Why does the New World Translation render Psalm 90:2 so differently from other translations?

According to the Revised Standard Version Psalm 90:2 reads: "Before the mountains were brought forth, or ever thou hadst formed the earth and the world, from everlasting to everlasting thou art God". The New World Translation of this verse reads:"Before the mountains themselves were born, or you proceeded to bring forth as with labor pains the earth and the productive land, even from time indefinite to time indefinite you are God."
The Hebrew word for the first of these expressions is the passive voice of yalad and, according to Hebrew lexicographers, it means to be begotten, born, and relates to the ordinary birth process. Yalad is applied to both the father's and the mother's part, as can be seen from Job 14:1 ("Man, born of woman" ) and Psalm 2:7 ("I have become your father").
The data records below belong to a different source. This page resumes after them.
O -10.522 -4.68 9.24
O -5.502 -4.683 9.233
Ti -3.855 -3.667 9.548
Ti -8.872 -3.668 9.552
Hf -13.636 -8.284 9.789
Hf -8.613 -8.289 9.789
Hf -1.102 -1.355 10.1
Hf -6.125 -1.347 10.1
Ti -11.369 -5.917 10.288
Ti -6.351 -5.914 10.287
O -8.041 -4.944 10.602
O -3.025 -4.947 10.597
O -9.53 -2.468 10.789
O -4.514 -2.469 10.782
O -7.681 -0.179 10.809
O -2.659 -0.193 10.796
O -9.945 -7.117 10.859
O -4.928 -7.126 10.873
O -12.456 -7.114 11.692
O -7.431 -7.117 11.691
O -7.034 -2.466 11.775
O -1.995 -2.479 11.782
O -5.164 -0.184 11.753
O -0.149 -0.188 11.773
O -10.56 -4.95 11.981
O -5.539 -4.945 11.96
Ti -8.858 -5.913 12.27
Ti -3.834 -5.896 12.26
Hf -8.633 -1.353 12.481
Hf -3.601 -1.355 12.47
Hf -11.112 -8.278 12.757
Hf -6.086 -8.264 12.762
Ti -11.395 -3.685 13.038
Ti -6.377 -3.669 13.013
O -8.031 -4.682 13.334
O -3.017 -4.658 13.315
O -9.509 -7.182 13.434
O -12.612 -9.486 13.54
O -7.591 -9.468 13.507
O -4.493 -7.154 13.462
O -5.012 -2.444 13.546
O -10.022 -2.456 13.589
O -7.56 -2.476 14.372
O -2.536 -2.431 14.35
O -10.139 -9.405 14.455
O -5.108 -9.382 14.49
O -12.034 -7.114 14.515
O -7.021 -7.133 14.545
O -5.448 -4.674 14.633
O -10.479 -4.695 14.721
Hf -8.623 -8.286 15.156
Hf -13.671 -8.204 15.177
Ti -8.93 -3.64 15.176
Ti -3.907 -3.578 15.153
Hf -6.286 -1.203 15.274
Hf -1.212 -1.233 15.285
Ti -6.284 -5.897 15.631
Ti -11.298 -6.002 15.724
O -7.769 -4.765 16.109
O -2.808 -4.655 16.062
O -12.549 -9.523 16.238
O -9.862 -7.032 16.211
O -9.88 -2.442 16.187
O -4.934 -2.403 16.163
O -2.489 -0.024 16.201
O -4.892 -6.961 16.291
O -12.409 -6.944 17.311
H -13.357 -6.711 17.401
H -12.273 -7.89 17.502

A (100) slab with H2O added as an adsorbate (2 H, 16 Hf, 65 O and 16 Ti atoms), relaxed in r2SCAN with the first 30 atoms held:
99
Lattice="-10.0405 0 0 -5.0202 -9.5637 0 0 0 25.0671" pbc="T T F"
O -12.417 -6.999 6.311
O -7.396 -6.999 6.311
O -7.381 -2.465 6.395
O -2.362 -2.464 6.396
O -10.043 -0.016 6.352
O -5.024 -0.015 6.352
O -10.267 -4.762 6.463
O -5.247 -4.762 6.463
Ti -8.763 -5.93 6.928
Ti -3.743 -5.93 6.928
Hf -8.763 -1.232 7.26
Hf -3.744 -1.231 7.26
Hf -11.169 -8.258 7.367
Hf -6.149 -8.259 7.367
Ti -11.399 -3.636 7.394
Ti -6.379 -3.637 7.394
O -7.922 -4.7 7.924
O -2.902 -4.699 7.924
O -9.551 -7.146 8.007
O -4.531 -7.146 8.007
O -12.656 -9.407 8.085
O -7.636 -9.407 8.086
O -10.04 -2.483 8.177
O -5.019 -2.484 8.177
O -10.113 -9.494 9.037
O -5.094 -9.492 9.038
O -7.499 -2.456 8.996
O -2.478 -2.457 8.997
O -12.035 -7.174 9.11
O -7.015 -7.175 9.11
O -10.522 -4.686 9.234
O -5.498 -4.686 9.239
Ti -8.869 -3.683 9.546
Ti -3.85 -3.68 9.555
Hf -13.636 -8.279 9.783
Hf -8.616 -8.275 9.782
Hf -1.104 -1.351 10.089
Hf -6.124 -1.35 10.09
Ti -11.367 -5.911 10.299
Ti -6.336 -5.924 10.299
O -8.032 -4.939 10.606
O -3.02 -4.941 10.623
O -9.534 -2.469 10.766
O -4.514 -2.468 10.778
O -7.687 -0.187 10.789
O -2.668 -0.188 10.783
O -9.938 -7.106 10.853
O -4.913 -7.115 10.867
O -12.449 -7.113 11.716
O -7.437 -7.12 11.686
O -7.005 -2.465 11.818
O -1.983 -2.446 11.844
O -5.192 -0.185 11.756
O -0.17 -0.197 11.751
O -10.543 -4.934 11.966
O -5.506 -4.949 11.978
Ti -8.866 -5.912 12.273
Ti -3.829 -5.914 12.313
Hf -8.655 -1.353 12.434
Hf -3.621 -1.325 12.444
Hf -11.148 -8.301 12.79
Hf -6.146 -8.305 12.773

The Hebrew word for the second verb in Psalm 90:2 is entirely another verb and is used in connection with the birth process to call attention to the pain and travail thereof. It is the Hebrew word hhil, which, according to Hebrew authorities, means basically, "to have labor pains". The form of this verb in the Hebrew text here has a sort of reflexive force in which the performer of the act suffers the accompanying sensations. In other words, he experiences the labor pains or childbirth pains. That is why the word is also defined as "to bring forth (in pain)."- Young's Analytical Concordance of the Bible.
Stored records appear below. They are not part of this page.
N 7.767 8.028 35.886
Al 1.554 9.926 35.873
Al 4.66 9.926 35.869
Al 7.767 9.926 35.873
N -0.001 0.559 36.779
N 3.109 0.56 36.777
N 6.212 0.56 36.777
Al -0.001 2.458 36.755
Al 3.114 2.459 36.75
Al 6.206 2.459 36.75
N -0.001 5.539 36.777
N 3.109 5.54 36.776
N 6.211 5.54 36.776
Al -0.001 7.438 36.768
Al 3.109 7.438 36.765
Al 6.211 7.438 36.765

A guest at one site (Al168N167Se, charge +1), relaxed in r2SCAN:
336
Lattice="9.3213 0 0 0 9.9579 0 0 0 37.7299" pbc="T T T"
N 3.112 3.031 0.84
N 6.209 3.031 0.84
Al 0 4.921 0.829
Al 3.116 4.927 0.827
Al 6.205 4.927 0.827
N 0 8.016 0.845
N 3.113 8.015 0.837
N 6.208 8.015 0.837
Al 0 9.913 0.826
Al 3.133 9.913 0.78
Al 6.187 9.913 0.78
N 0 3.02 0.855
N 1.591 0.541 1.695
N 4.66 0.538 1.739
N 7.73 0.541 1.695
Al 4.66 2.446 1.736
Al 1.563 2.456 1.74
Al 7.758 2.456 1.74
N 1.556 5.523 1.72
N 7.764 5.523 1.72
Al 1.557 7.399 1.697
Al 4.66 7.419 1.735
Al 7.764 7.399 1.697
N 4.66 5.52 1.753
Al 1.815 9.783 3.38
Al 7.505 9.783 3.38
N 4.66 3.026 3.543
N 1.595 3.12 3.521
N 7.725 3.12 3.521
Al 4.66 4.921 3.544
Al 1.605 5.006 3.516
Al 7.715 5.006 3.516
N 1.582 7.937 3.526
N 7.738 7.937 3.526
N 4.66 8.019 3.54
Al 4.66 9.92 3.539
N 3.143 0.543 4.448
N 6.178 0.543 4.448
Al 3.105 2.454 4.44
Al 6.215 2.454 4.44
Se 0 0.611 4.494
Al 0 2.947 4.453
N 0 5.474 4.459
N 3.13 5.522 4.468
N 6.19 5.522 4.468
Al 0 7.417 4.452
Al 3.137 7.396 4.462
Al 6.183 7.396 4.462
N 3.101 3.024 6.245
N 6.219 3.024 6.245
N 3.109 8.022 6.243
N 6.212 8.022 6.243
N 0 3.122 6.31
Al 3.116 4.917 6.271
Al 6.204 4.917 6.271
Al 0 4.997 6.336
N 0 7.945 6.296
Al 3.11 9.912 6.272
Al 6.211 9.912 6.272
Al -0.001 9.77 6.65
N 4.66 0.533 7.134
Al 4.66 2.45 7.129
N 4.66 5.514 7.134
Al 4.66 7.438 7.133
N 1.586 0.531 7.209
N 7.735 0.531 7.209
Al 1.551 2.468 7.151
Al 7.769 2.468 7.151
N 1.582 5.514 7.153
N 7.739 5.514 7.153
Al 1.592 7.405 7.151
Al 7.729 7.405 7.151
Al 4.66 0.643 9.03
N 1.556 2.581 9.023
N 4.66 2.565 9.002
N 7.765 2.581 9.023
Al 1.561 5.621 9.046
Al 4.66 5.624 9.026
Al 7.76 5.621 9.046
N 1.557 7.545 9.015
N 4.66 7.547 9.003
N 7.764 7.545 9.015
Al 1.578 0.671 9.087
Al 7.743 0.671 9.087
N 0 0.062 9.889
N 3.121 0.059 9.911
N 6.2 0.059 9.911
Al 0 3.158 9.896
Al 3.115 3.154 9.893
Al 6.205 3.154 9.893
N 0 5.045 9.891
N 3.114 5.041 9.894
N 6.206 5.041 9.894
Al 0 8.124 9.893
Al 3.111 8.128 9.893
Al 6.209 8.128 9.893
Al 0 0.659 11.705
Al 3.114 0.66 11.711
Al 6.206 0.66 11.711
N 0 2.555 11.68
N 3.11 2.556 11.68
N 6.211 2.556 11.68
Al 0 5.64 11.7
Al 3.11 5.639 11.7
Al 6.211 5.639 11.7
N 0 7.536 11.68
N 3.109 7.534 11.68
N 6.212 7.534 11.68
N 1.554 0.065 12.576
N 4.66 0.063 12.589
N 7.766 0.065 12.576
Al 1.554 3.144 12.583
Al 4.66 3.145 12.588
Al 7.766 3.144 12.583
N 1.554 5.044 12.573
N 4.66 5.044 12.579
N 7.767 5.044 12.573
Al 1.555 8.122 12.584
Al 4.66 8.122 12.587
Al 7.766 8.122 12.584
Al 1.553 0.654 14.38
Al 4.66 0.654 14.386
Al 7.767 0.654 14.38
N 1.553 2.553 14.367
N 4.66 2.553 14.37
N 7.767 2.553 14.367
Al 1.553 5.633 14.377
Al 4.66 5.633 14.38
Al 7.767 5.633 14.377
N 1.553 7.532 14.366
N 4.66 7.531 14.37
N 7.767 7.532 14.366
N 0 0.062 15.261
N 3.105 0.062 15.264
N 6.215 0.062 15.264
Al 0 3.143 15.269
Al 3.106 3.143 15.271
Al 6.214 3.143 15.271
N 0 5.042 15.26
N 3.106 5.041 15.261
N 6.214 5.041 15.261
Al 0 8.121 15.269
Al 3.106 8.121 15.271
Al 6.214 8.121 15.271
Al 0 0.652 17.061
Al 3.106 0.652 17.062
Al 6.214 0.652 17.062
N 0 2.551 17.053
N 3.106 2.551 17.054
N 6.214 2.551 17.054
Al 0 5.631 17.059
Al 3.106 5.631 17.061
Al 6.214 5.631 17.061
N 0 7.53 17.053
N 3.106 7.53 17.054
N 6.214 7.53 17.054
N 1.552 0.061 17.948
N 4.66 0.061 17.947
N 7.768 0.061 17.948
N 1.553 5.04 17.947
N 4.66 5.04 17.946
N 7.768 5.04 17.946
Al 1.553 3.141 17.953
Al 4.66 3.141 17.953
Al 7.768 3.141 17.953
Al 1.553 8.12 17.953
Al 4.66 8.12 17.953
Al 7.768 8.12 17.953
Al 1.553 0.651 19.743
Al 4.66 0.651 19.743
Al 7.768 0.651 19.743
N 1.553 2.55 19.739
N 4.66 2.55 19.739
N 7.767 2.55 19.739
Al 1.553 5.63 19.743
Al 4.66 5.63 19.743
Al 7.767 5.63 19.743
N 1.553 7.529 19.739
N 4.66 7.529 19.739
N 7.767 7.529 19.739
N 0 0.06 20.632
N 3.107 0.061 20.632
N 6.214 0.061 20.632
Al 0 3.141 20.635
Al 3.107 3.141 20.635
Al 6.214 3.141 20.635
N 0 5.039 20.632
N 3.107 5.039 20.632
N 6.214 5.039 20.632
Al 0 8.12 20.635
Al 3.107 8.12 20.635
Al 6.214 8.12 20.635
Al 0 0.65 22.427
Al 3.107 0.65 22.427
Al 6.214 0.65 22.427
N 0 2.55 22.425
N 3.107 2.55 22.425
N 6.214 2.55 22.425
Al 0 5.629 22.427
Al 3.107 5.629 22.426
Al 6.214 5.629 22.426
N 0 7.529 22.425
N 3.107 7.529 22.425
N 6.214 7.529 22.425
N 1.553 0.061 23.317
N 4.66 0.061 23.317
N 7.767 0.061 23.317
Al 1.553 3.144 23.313
Al 4.66 3.144 23.313
Al 7.767 3.144 23.313
N 1.553 5.04 23.317
N 4.66 5.04 23.317
N 7.767 5.04 23.317
Al 1.553 8.123 23.312
Al 4.66 8.123 23.312
Al 7.767 8.123 23.312
Al 1.553 0.656 25.114
Al 4.66 0.656 25.114
Al 7.767 0.656 25.114
N 1.553 2.545 25.107
N 4.66 2.545 25.107
N 7.767 2.545 25.107
Al 1.553 5.635 25.114
Al 4.66 5.635 25.114
Al 7.767 5.635 25.114
N 1.553 7.523 25.107
N 4.66 7.523 25.107
N 7.767 7.523 25.107
N 0 0.072 25.975
N 3.107 0.072 25.976
N 6.214 0.072 25.976
Al 0 3.132 25.969
Al 3.107 3.132 25.969
Al 6.214 3.132 25.969
N 0 5.051 25.976
N 3.107 5.051 25.977
N 6.214 5.051 25.977
Al 0 8.11 25.969
Al 3.107 8.11 25.969
Al 6.214 8.11 25.969
Al 0 9.933 27.849
Al 3.107 9.933 27.85
Al 6.214 9.933 27.85
N 0 3.035 27.851
N 3.107 3.035 27.851
N 6.214 3.035 27.851
Al 0 4.954 27.851
Al 3.107 4.954 27.851
Al 6.214 4.954 27.851
N 0 8.014 27.85
N 3.107 8.014 27.851
N 6.214 8.014 27.851
N 1.553 0.562 28.719
N 4.66 0.562 28.719
N 7.768 0.562 28.719
Al 1.553 2.45 28.705
Al 4.66 2.45 28.706
Al 7.768 2.45 28.705
N 1.553 5.54 28.721
N 4.66 5.54 28.721
N 7.767 5.54 28.721
Al 1.553 7.429 28.705
Al 4.66 7.429 28.705
Al 7.767 7.429 28.705
N 1.553 3.043 30.51
N 4.66 3.043 30.511
N 7.768 3.043 30.51
Al 1.553 4.939 30.508
Al 4.66 4.939 30.508
Al 7.768 4.939 30.508
N 1.553 8.021 30.51
N 4.66 8.022 30.51
N 7.768 8.021 30.51
Al 1.552 9.918 30.505
Al 4.66 9.918 30.505
Al 7.768 9.918 30.505
N 0 0.553 31.401
N 3.105 0.553 31.399
N 6.215 0.553 31.399
Al 0 2.453 31.394
Al 3.106 2.453 31.393
Al 6.215 2.453 31.393
N 0 5.532 31.405
N 3.106 5.532 31.403
N 6.214 5.532 31.403
Al 0 7.432 31.394
Al 3.106 7.432 31.392
Al 6.214 7.432 31.392
N 0 3.041 33.197
N 3.105 3.041 33.196
N 6.215 3.041 33.196
Al 0 4.939 33.188
Al 3.106 4.939 33.186
Al 6.215 4.939 33.186
N 0 8.019 33.197
N 3.105 8.019 33.195
N 6.215 8.019 33.195
Al 0 9.918 33.183
Al 3.104 9.918 33.179
Al 6.216 9.918 33.179
N 1.552 0.55 34.086
N 4.66 0.552 34.072
N 7.768 0.55 34.086
Al 1.552 2.45 34.08
Al 7.768 2.45 34.08
Al 4.66 2.451 34.074
N 1.553 5.529 34.092
N 4.66 5.529 34.087
N 7.767 5.529 34.092
Al 1.553 7.427 34.079
Al 4.66 7.426 34.073
Al 7.767 7.427 34.079
Al 4.66 9.914 35.843
N 1.551 3.036 35.887
N 4.66 3.04 35.878
N 7.769 3.036 35.887
Al 1.553 4.935 35.873
Al 4.66 4.936 35.866
Al 7.767 4.935 35.873
N 1.554 8.015 35.885
N 4.66 8.016 35.877
N 7.767 8.015 35.885
Al 1.552 9.915 35.864
Al 7.769 9.915 35.864
N 3.115 0.55 36.749
N 6.205 0.55 36.749
N 0 0.544 36.777
Al 0 2.443 36.771
Al 3.109 2.45 36.762
Al 6.211 2.45 36.762
N 0 5.523 36.782
N 3.11 5.524 36.778
N 6.211 5.524 36.778
Al 0 7.424 36.764
Al 3.11 7.421 36.759
Al 6.21 7.421 36.759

This same word is found at Deuteronomy 32:18, which reads: "The Rock who fathered you, you proceeded to forget, and you began to leave God out of memory, the One bringing you forth with childbirth pains," without doubt referring to the miracles Jehovah wrought in Egypt in connection with the deliverance of the nation of Israel. Also, we find this Hebrew term at Isaiah 51:2, where we read: "Look to Abraham your father and to Sarah who gradually brought you forth with childbirth pains".Also at Proverbs 25:23: "The wind from the north brings forth as with labor pains a downpour."
From the foregoing references we can see the use of these words particularly in poetic writing, and we see that they are full of meaning, expressive indeed. Modern translations hide the force of these expressions by their free renderings.
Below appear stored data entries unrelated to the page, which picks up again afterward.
N 1.911 6.188 18.713
N 5.989 6.21 18.707
Ti 8.005 6.15 18.685
Ti 1.826 8.189 18.725
N 7.979 8.291 18.674
Mo 4.085 3.926 20.912
Mo 5.914 6.377 20.912
Mo 2.296 1.406 21.02
Mo 7.702 8.897 21.02
Mo 7.676 1.219 21.227
Mo 5.025 1.287 21.184
Mo 6.89 3.856 21.203
Mo 3.109 6.447 21.203
Mo 4.973 9.016 21.184
Mo 2.322 9.084 21.227
Mo 1.296 3.853 21.275
Mo 8.702 6.45 21.275
Mo 4.101 0.009 1.071
Mo 3.187 2.609 1.12
Mo 5.889 2.584 1.104
Mo 5.01 5.157 1.098
Mo 4.127 7.728 1.105
Mo 6.831 7.705 1.12
Mo 1.379 0.049 1.169
Mo 0.47 2.56 1.179
Mo 2.313 5.153 1.154
Mo 7.705 5.163 1.159
Mo 9.549 7.754 1.182
Mo 8.64 10.261 1.165
Mo 2.314 1.29 3.359
Mo 5.014 1.304 3.363
Mo 7.736 1.302 3.375
Mo 1.378 3.87 3.372
Mo 4.115 3.872 3.355
Mo 6.823 3.878 3.364
Mo 3.212 6.439 3.369
Mo 5.918 6.452 3.368
Mo 8.654 6.454 3.371
Mo 2.306 9.018 3.377
Mo 5.026 9.013 3.375
Mo 7.725 9.023 3.372
Mo 1.403 0.016 5.602
Mo 6.835 0.013 5.591
Mo 0.49 2.588 5.561
Mo 3.214 2.6 5.597
Mo 5.928 2.595 5.576
Mo 2.309 5.168 5.568
Mo 5.032 5.176 5.624
Mo 7.75 5.165 5.576
Mo 1.379 7.743 5.582
Mo 6.839 7.731 5.633
Mo 4.13 7.754 5.606
Mo 5.936 10.288 5.628
Mo 2.336 1.306 7.798
Mo 7.754 1.289 7.778
Mo 5.073 1.412 7.83
Mo 1.374 3.837 7.787
Mo 4.11 3.896 7.85
Mo 6.934 3.913 7.768
Mo 3.149 6.442 7.774
Mo 8.699 6.496 7.792
Mo 7.77 8.981 7.833
Mo 2.31 9.064 7.809
Mo 5.915 6.374 7.857
Mo 5.009 9.011 7.91
F 6.499 9.064 9.605
Mo 6.562 0.169 9.899
Mo 1.584 0.112 9.973
Mo 3.719 2.09 10.031
Mo 8.361 2.388 10.015
Mo 1.788 7.868 10.005
Mo 5.798 4.092 10.1
Mo 2.192 4.513 10.108
Mo 7.972 5.685 10.054
Mo 4.157 6.149 10.128
Ti 6.069 2.047 12.113
Ti 7.952 8.22 12.114
N 3.822 10.283 12.11
Ti 5.879 10.271 12.058
N 7.927 10.274 12.059
Ti 9.967 10.283 12.132
N 4.013 2.046 12.185
Ti 1.981 2.095 12.159
N 8.123 2.086 12.201
Ti 3.993 4.117 12.248
N 6.03 4.097 12.246
Ti 8.08 4.124 12.226
Ti 1.89 6.194 12.237
N 8.018 6.172 12.185
N 1.839 8.226 12.183
Ti 3.916 8.235 12.189
N 5.938 8.233 12.197
N 1.955 4.143 12.274
N 3.952 6.189 12.26
Ti 5.999 6.191 12.254
Ti 2.026 0.002 14.246
N 4.074 0.004 14.211
Ti 6.122 0.001 14.261
N 8.167 0.003 14.286
Ti 4.029 2.043 14.287
N 1.983 2.059 14.319
N 6.077 2.052 14.273
Ti 8.127 2.061 14.309
Ti 6.032 4.1 14.336
Ti 3.949 6.189 14.346
Ti 8.029 6.185 14.33
Ti 1.84 8.24 14.286
N 3.888 8.241 14.288
Ti 5.944 8.244 14.344
N 7.99 8.236 14.284
Ti 1.947 4.12 14.368
N 3.989 4.117 14.367
N 8.08 4.124 14.359
N 1.895 6.18 14.36
N 5.988 6.174 14.356
N 2.031 0.006 16.442
Ti 4.084 0.002 16.429
N 6.134 0.005 16.437
N 4.037 2.058 16.446
Ti 3.894 8.248 16.447
Ti 8.173 0.005 16.478
Ti 6.093 2.046 16.452
Ti 1.983 2.053 16.507
N 8.134 2.057 16.484
N 1.943 4.119 16.533
Ti 3.988 4.114 16.53
N 6.043 4.12 16.497
Ti 8.092 4.108 16.51
Ti 1.89 6.19 16.508
N 3.944 6.178 16.501
Ti 6.003 6.187 16.514
N 8.043 6.182 16.521
N 1.849 8.243 16.479
N 5.95 8.241 16.468
Ti 8.001 8.25 16.495

A periodic cell (FMo70N40Ti40), relaxed in r2SCAN with the first 32 atoms held:
151
Lattice="8.1857 0 0 1.819 10.29 0 0 0 22.2019" pbc="T T T"
N 4.09 0.006 18.455
N 6.087 2.063 18.514
N 3.911 8.24 18.514
N 8.182 0.006 18.633
Ti 6.169 0.065 18.627
Ti 4.034 2.012 18.583
Ti 6.021 4.099 18.626
Ti 3.978 6.204 18.626
Ti 5.964 8.291 18.583
Ti 3.829 10.238 18.627
N 2.019 2.012 18.674
Ti 8.172 2.114 18.725
N 4.009 4.093 18.707
N 8.087 4.115 18.713
Ti 1.993 4.153 18.685
N 1.911 6.188 18.713
N 5.989 6.21 18.707
Ti 8.005 6.15 18.685
Ti 1.826 8.189 18.725
N 7.979 8.291 18.674
Mo 4.085 3.926 20.912
Mo 5.914 6.377 20.912
Mo 2.296 1.406 21.02
Mo 7.702 8.897 21.02
Mo 7.676 1.219 21.227
Mo 5.025 1.287 21.184
Mo 6.89 3.856 21.203
Mo 3.109 6.447 21.203
Mo 4.973 9.016 21.184
Mo 2.322 9.084 21.227
Mo 1.296 3.853 21.275
Mo 8.702 6.45 21.275
Mo 3.181 2.595 1.109
Mo 5.886 2.572 1.093
Mo 2.308 5.136 1.148
Mo 5.002 5.141 1.09
Mo 4.124 7.713 1.097
Mo 6.826 7.685 1.106
Mo 5.913 10.287 1.06
Mo 1.371 0.037 1.155
Mo 0.464 2.543 1.168
Mo 7.699 5.148 1.151
Mo 9.546 7.737 1.171
Mo 8.632 10.245 1.155
Mo 2.299 1.266 3.346
Mo 5.003 1.275 3.347
Mo 4.11 3.844 3.346
Mo 5.013 8.983 3.341
Mo 7.717 8.996 3.343
Mo 7.722 1.277 3.361
Mo 1.368 3.844 3.355
Mo 6.817 3.85 3.35
Mo 3.196 6.415 3.355
Mo 5.911 6.418 3.35
Mo 8.647 6.418 3.359
Mo 2.294 8.987 3.359
Mo 5.911 2.539 5.577
Mo 0.474 2.55 5.554
Mo 3.186 2.569 5.569
Mo 2.295 5.122 5.568
Mo 5.015 5.122 5.589
Mo 7.736 5.114 5.565
Mo 4.114 7.694 5.562
Mo 6.822 7.687 5.583
Mo 9.542 7.697 5.559
Mo 3.197 10.262 5.562
Mo 5.927 10.275 5.571
Mo 8.654 10.251 5.557
Mo 4.988 1.256 7.733
Mo 3.127 6.383 7.749
Mo 2.301 1.246 7.764
Mo 7.749 1.229 7.766
Mo 1.379 3.789 7.795
Mo 6.91 3.849 7.77
Mo 4.139 3.855 7.806
Mo 5.929 6.38 7.829
Mo 8.683 6.44 7.787
Mo 4.96 8.903 7.847
Mo 2.292 8.996 7.765
Mo 7.705 8.967 7.776
Mo 8.477 2.446 9.917
Mo 8.462 10.136 9.903
Mo 3.487 2.23 9.963
Mo 1.605 7.972 10.017
Mo 3.651 10.153 9.958
Mo 5.78 4.228 10.089
Mo 2.182 4.563 10.087
Mo 7.796 5.847 10.106
Mo 4.245 6.326 10.085
Mo 6.257 8.282 10.051
F 5.733 2.008 10.272
Ti 4.076 0.028 12.098
N 6.141 0.03 12.127
Ti 8.184 0.026 12.144
N 4.009 2.083 12.138
N 8.11 2.094 12.119
N 2.024 0.024 12.164
Ti 1.963 2.096 12.153
Ti 8.089 4.126 12.202
Ti 3.976 4.162 12.24
Ti 1.889 6.205 12.25
Ti 5.998 6.201 12.23
N 1.855 8.235 12.2
Ti 7.995 8.224 12.162
Ti 3.907 8.266 12.159
N 5.966 8.271 12.213
Ti 6.08 2.075 12.329
N 6.023 4.118 12.25
N 1.946 4.162 12.261
N 3.954 6.228 12.255
N 8.031 6.176 12.277
N 4.082 0.02 14.249
Ti 2.035 0.013 14.278
Ti 6.135 0.01 14.313
N 8.174 0.018 14.297
N 1.987 2.076 14.322
Ti 4.019 2.072 14.317
N 6.083 2.071 14.333
Ti 8.137 2.076 14.302
N 7.997 8.248 14.326
Ti 1.853 8.251 14.314
N 3.901 8.257 14.298
Ti 5.952 8.264 14.305
Ti 1.948 4.141 14.365
N 3.987 4.138 14.368
Ti 6.029 4.13 14.363
N 8.083 4.134 14.362
N 1.901 6.191 14.37
Ti 3.951 6.206 14.352
N 5.994 6.194 14.368
Ti 8.033 6.187 14.369
N 2.035 0.013 16.448
Ti 4.083 0.013 16.439
Ti 6.094 2.059 16.423
N 6.137 0.009 16.46
Ti 8.181 0.012 16.492
Ti 1.983 2.062 16.502
N 4.032 2.068 16.464
N 8.14 2.065 16.492
N 1.944 4.125 16.533
Ti 3.988 4.122 16.534
N 6.043 4.132 16.508
Ti 8.095 4.116 16.519
Ti 1.895 6.195 16.512
N 3.947 6.186 16.504
Ti 6.003 6.194 16.536
N 8.045 6.188 16.535
N 1.854 8.249 16.494
N 5.952 8.247 16.455
Ti 3.893 8.256 16.462
Ti 8.008 8.254 16.513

Regarding the use of these terms in Psalm 90:2, it might be said that, judged by human standards, the producing of this earth and the productive land with all its complicated mechanisms and chemistry would certainly call for a great deal of effort, painful effort, as measured even by scientists today. The psalmist here speaks from a purely human standpoint and thereby shows both an active imagination and great respect for the amount of work involved for Jehovah to create these things; with what expenditure of time, of course, we do not know.